Question

A bead of mass $m$ can slide without friction on a fixed circular horizontal ring of radius $3R$ having centre at the point $C$. The bead is attached to one of the ends of spring of spring constant $k$. Natural length of spring is $R$ and the other end of the spring is fixed at point $O$ as shown in figure.

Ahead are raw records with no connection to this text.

compound	symmetry	system	method	remark	result
WBr* + H* → W* + HBr* on W(110)	-	-	harmonic transition-state theory on r2SCAN+rVV10//rev-vdW-DF2	the same calculation in rev-vdW-DF2 missed its lab check on barriers	log10 of the backward rate constant in s⁻¹ (300 °C, per site at unit coverages) 10.3
hydroxylated rutile SnO2(110), with 4.7 terminal OH and 4.7 bridging OH per nm²	-	surface O atom (bonded to Sn, and to Hf of the adsorbate; level with the adsorbate-free surface's top heavy atom) beside the adsorbed product of the step O-H* + HfCl4 → O-HfCl3* + HCl, coverage 0.78 per nm²	r2SCAN on r2SCAN+rVV10 geometries	the product may have lower forms	Bader charge of O (ground state) -1.21 e; Bader charge of O (with the core hole, counting its charge) -0.74 e
low-density non-crystalline InGaZnO4 (mass density 4.75 g/cm³)	-	11 O atoms (those within 4 Å of the defect) at an O vacancy holding two H (charge 0; as two H on metals; the missing O was bonded to 1 Ga and 2 Zn; nearest metals Ga at 1.8 Å, Zn at 2.0 Å, Zn at 2.8 Å, In at 2.9 Å and Ga at 3.7 Å)	r²SCAN	not checked against measurements; a learned potential made the glass	mean initial-state O 1s binding-energy shift (relative to the same atoms without the defect) -0.13 eV
bare TiN(100)	-	reaction Ru(EtCp)(dmpd) → Ru(dmpd)* + EtCp* (Ru(EtCp)(dmpd) = (2,4-dimethylpentadienyl)(ethylcyclopentadienyl)ruthenium) at a full inhibitor layer of butanal (bound by butanal → C4H7O* + ½ H2; 5.6 per nm²), 1.78 nm² cell, gas at 10 Pa	transition-state theory on rev-vdW-DF2//r2SCAN+rVV10	not checked against measurements; a surface atom is drawn up, over an unknown barrier; from a constrained structure, not a true saddle; the final products' energy is unknown; with estimated vibrations	log10 of the net rate per site in s⁻¹, ignoring competing reactions (150 °C) -79.4; log10 of the net rate per site in s⁻¹, ignoring competing reactions (250 °C) -64.5; log10 of the net rate per site in s⁻¹, ignoring competing reactions (350 °C) -54.3
α-Al2O3 (0001) (hydroxylated, bridging OH: 15.3 nm⁻²)	-	Zr atom (bonded to 4 N, and to O of the surface) of intact adsorbed Zr(NEtMe)4, coverage 0.73 per nm²	r2SCAN on r2SCAN+rVV10 geometries	-	Bader charge of Zr (ground state) 2.36 e; Bader charge of Zr (with the core hole, counting its charge) 2.25 e; adsorbate's gain of Bader electrons with the core hole (which overstates the charge transfer) 0.13
the reaction CCCCC* → CCC* + C2* on Ru/Si-terminated CsCl-type RuSi(110)	-	-	optB88-vdW//rev-vdW-DF2	not checked against measurements	reaction energy (each species adsorbed separately) 0.31 eV
α-cristobalite SiO2(101) with 4.9 single silanols per nm²	-	C atom (in a molecule with no bond to the surface; bonded to 3 H and N; one of 8 alike) of intact adsorbed Sn(NMe2)4, coverage 0.61 per nm²	r2SCAN ΔSCF on r2SCAN+rVV10 geometries	not checked against measurements	core-level C 1s binding-energy shift (relative to C bonded to 3 H and N in gaseous Sn(NMe2)4) 0.72 eV; initial-state part of the C 1s shift (relative to C bonded to 3 H and N in gaseous Sn(NMe2)4) 1.36 eV; final-state (screening) part of the C 1s shift (relative to C bonded to 3 H and N in gaseous Sn(NMe2)4) -0.64 eV
monoclinic ZrO2	#14	Ge_{Zr} defect, charge 0	r²SCAN	-	Bader charge of Zr (one atom 3.8 Å from the defect's centre) 2.67 e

Bead is released from position $A$, what will be kinetic energy of the bead when it reaches at point $B$?

• A. $\frac{25}{2}k{R}^2$
• B. $\frac{9}{2}k{R}^2$
• C. $8k{R}^2$
• D. $12k{R}^2$

Answer 1

The correct option is C $8k{R}^2$

Given,
mass of bead $=m$
radius of circular horizontal ring $=3R$
natural length of spring $=R$
According to conservation law of energy,
$K{E}_i+P{E}_i=K{E}_f+P{E}_f$
$\Rightarrow 0+\frac{1}{2}k[OA-R{]}^2=K{E}_f+\frac{1}{2}k[OB-R{]}^2$
$\Rightarrow \frac{1}{2}-k[5R-R{]}^2=K{E}_f+\frac{1}{2}k[R-R{]}^2$
$\Rightarrow K{E}_f=8k{R}^2$.